Ontario Premier designate Dalton McGuinty and his Liberal party went against the political trend of trying to win t...


Ontario Premier designate Dalton McGuinty and his Liberal party went against the political trend of trying to win the election through tax cuts. Rather, in favour of more government spending, they attained a big majority at the polls last night. The Liberals say that the province can not afford more tax cuts and that the money should be invested instead for enhanced health care, better public schools and a cleaner environment. In his acceptance speech, Mr. McGuinty referred to clean air and clean water as two of his government’s priorities.

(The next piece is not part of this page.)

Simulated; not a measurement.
{"formula": "C14H18N2S6", "space_group": "P-1", "property": "Bader charges", "method": {"name": "r²SCAN+rVV10, with Bader's analysis of the density", "program": "our DFT code", "known_error": "In our tests on over 100 crystals, our DFT code's and VASP's mean charges of an element differed by 0.01 e in the median, and by about 0.3 e at most, in perchlorates, where our DFT code's match a calculation with all the electrons."}, "notes": ["Sites are numbered by element in the order of the structure's list, and are given only where an element's atoms differ by 0.05 e or more.", "A Bader charge is not an oxidation state: in a salt it's usually smaller, and in an alloy it also counts how the atoms share the space.", "Our own script averages the atoms' charges, and gives any maximum of the density on a bond between two like atoms of a non-metal or metalloid to those atoms."], "caution": "The crystal's structure or ground state is in some doubt; see the notes after the results.", "structure": {"cell": {"a": 4.355, "b": 7.037, "c": 13.911, "alpha": 91.22, "beta": 94.84, "gamma": 96.58}, "sites": [["C", "2i", -0.0089, 0.46, 0.2546], ["C", "2i", 0.001, 0.2881, 0.4125], ["C", "2i", 0.1906, 0.3768, 0.3344], ["C", "2i", 0.2071, 0.2189, 0.4952], ["C", "2i", 0.2461, 0.4265, 0.1026], ["C", "2i", 0.3308, 0.7204, 0.1867], ["C", "2i", 0.4511, 0.5356, 0.0419], ["H", "2i", 0.0742, 0.169, 0.5548], ["H", "2i", 0.1216, 0.422, 0.7176], ["H", "2i", 0.1385, 0.6062, 0.5601], ["H", "2i", 0.1633, 0.8311, 0.619], ["H", "2i", 0.182, 0.6501, 0.7804], ["H", "2i", 0.3178, 0.2693, 0.3026], ["H", "2i", 0.3295, 0.1018, 0.4712], ["H", "2i", 0.3622, 0.4918, 0.366], ["H", "2i", 0.3837, 0.3338, 0.5237], ["N", "2i", 0.1823, 0.5378, 0.1798], ["S", "2i", 0.1089, 0.199, 0.0843], ["S", "2i", 0.3147, 0.8811, 0.2726], ["S", "2i", 0.4467, 0.232, 0.9116]], "relaxed_in": "r²SCAN+rVV10", "starting_structure": "a measured one from the Crystallography Open Database"}, "values": {"mean_charges_e": {"C": 0.03, "H": 0.02, "N": -1.28, "S": 0.29}, "charges_of_unlike_sites_e": {"C1": 0.31, "C2": 0.03, "C3": 0.02, "C4": -0.01, "C5": 0.08, "C6": -0.06, "C7": -0.14, "H1": 0.02, "H2": 0.06, "H3": -0.01, "H4": 0.01, "H5": 0.07, "H6": 0.02, "H7": 0.0, "H8": 0.0, "H9": -0.01, "S1": 0.25, "S2": 0.24, "S3": 0.39}, "mean_basin_volumes_Å3": {"C": 8.8, "H": 6.4, "N": 10.3, "S": 27.2}}, "ground_state": {"method": "r²SCAN+rVV10", "program": "our DFT code", "energy_above_hull_meV_per_atom": 147, "magnetic_order": "none"}, "notes_on_the_results": {"notes": ["The remaining notes are on the crystal's structure and ground state.", "In our tests on crystals of molecules, so narrow a gap in r²SCAN+rVV10 was typically 25 to 40% narrower than HSE06's, which may itself be too narrow."]}, "run_times": {"this_property": ["Our DFT code, r²SCAN+rVV10 single point with Bader charges (40 atoms, 96 k-points): 25 s on 16 vCPUs (AMD EPYC)."]}}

In addition, Mr. McGuinty has stated that he would freeze the development of provincially-owned Ontario Realty Corporation. As part of the Liberal plan to contain sprawl along the greenbelt that runs from the Niagara Escarpment through Durham Region, there will be no further development until proper testing of the lands are conducted.

For further information about environmental issues in Ontario, see related articles at www.solidwastemag.com and a report available at www.ontarioelectionenivronment.com

For further information about generating funds for environmental programs, Smart Growth Strategies, and on revitalizing the role of non-governmental organizations see “Greening Ontario," the Ontario Conservation Council’s strategy paper at http://www.greenontario.org

In addition, for further information about Smart Growth, see the article by Maria Kelleher in the October/November edition of the magazine.

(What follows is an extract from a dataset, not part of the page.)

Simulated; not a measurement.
{"formula": "Bi2ZrS5", "space_group": "Cmcm", "property": "band gap under pressure", "method": {"name": "r²SCAN+rVV10, from cells of slightly less and more volume with the shape and atoms relaxed, at 0 K", "program": "dft", "known_error": "In our tests of r²SCAN on nine mostly stiff crystals without moments, the gap's dE/d ln V was on average 1.0 eV from the measured one and its dE/dP 7 meV per GPa, though a soft crystal's error per GPa can be many times that."}, "notes": ["The slopes leave out spin–orbit coupling, which can change them.", "The remaining notes are on the crystal's structure and ground state.", "Without spin–orbit coupling, the gap in r²SCAN+rVV10 of a compound of Pb, Bi or Po can be far wider than the real one, as it is in PbTe and Bi₂Te₃.", "With spin–orbit coupling a gap in r²SCAN+rVV10 is usually too narrow, so it needn't be nearer the real one than the gap without."], "caution": "Some of these results are doubtful; see the notes after them.", "structure": {"cell": {"a": 5.304, "b": 13.257, "c": 12.836}, "sites": [["Bi", "8f", 0, 0.144, 0.0605], ["Zr", "4c", 0, 0.8027, 0.25], ["S", "4c", 0, 0.2697, 0.25], ["S", "8f", 0, 0.0532, 0.6235], ["S", "8f", 0, 0.3106, 0.5859]], "relaxed_in": "r²SCAN+rVV10", "starting_structure": "a calculated one from the Alexandria database"}, "values": {"gap_slope_with_pressure_meV_per_GPa": -79.8, "gap_slope_with_log_volume_eV": 3.75, "least_direct_gap_slope_with_log_volume_eV": 0.9, "hydrostatic_bulk_modulus_GPa": 47.0}, "ground_state": {"method": "r²SCAN+rVV10", "program": "dft", "energy_above_hull_meV_per_atom": 120, "band_gap_eV": 1.4, "band_gap_with_spin_orbit_eV": 1.13, "magnetic_order": "none"}, "notes_on_the_results": {"notes": ["With 2% less and more volume (steps of 0.02 in ln V), and the shape and atoms relaxed, the pressure changes by +0.94 and −0.94 GPa, which is a bulk modulus of 47.0 GPa. Each 1% of volume changes a by 0.02%, b by 0.84% and c by 0.14%.", "The r²SCAN+rVV10 gap changes by −74 meV when squeezed and by +76 meV when stretched, so dE/d ln V is 3.75 eV and dE/dP is −79.8 meV per GPa.", "The least direct gap changes by −16 meV when squeezed and by +20 meV when stretched, so its dE/d ln V is 0.90 eV and its dE/dP is −19.1 meV per GPa.", "Its elastic constants didn't settle whether the structure is mechanically stable, and these results are for it with its symmetry kept.", "A slope of under 1 eV in the volume is within the method's error, so even its sign is unsure."]}, "run_times": {"this_property": ["r²SCAN+rVV10 relaxation in a fixed cell, 8 runs (16 atoms, 80 k-points): from 16 s (5 steps) to 26 s (4 steps) on 16 vCPUs, summing to 2.6 min.", "r²SCAN+rVV10 single point with band energies, 3 runs (16 atoms, 24 k-points, bands at 23 k-points): 7 to 9 s each on 16 vCPUs (AMD EPYC), summing to 24 s.", "Together these used 49 vCPU-minutes."]}}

Meanwhile, the Ontario Premier’s predecessor Ernie Eves recently got a failing grade from the Environmental Defence Canada (EDC). The environmental group says that three years after the Walkerton water tragedy only 19 of 121 recommendations made by inquiry head Mr. Justice Dennis O’Connor were implemented by the Tory government.

Justice O’Connor held the inquiry after the tragedy in Walkerton in 2000 in which seven people died and 2,000 became ill. The inquiry resulted in several recommendations to prevent source contamination and ensure good drinking water quality.

Environment ministry spokesperson Mark Rabbior disagreed with EDC’s findings, saying 26 recommendations have been implemented, and another 52 are being implemented through new legislation.

Critics say that the implementation of measures like the Safe Drinking Water Act and the Nutrient Management Act has been too slow. Justice O’Connor also called for mandatory training for operators to be in place by May 2004, but it’s not expected to happen until 2005.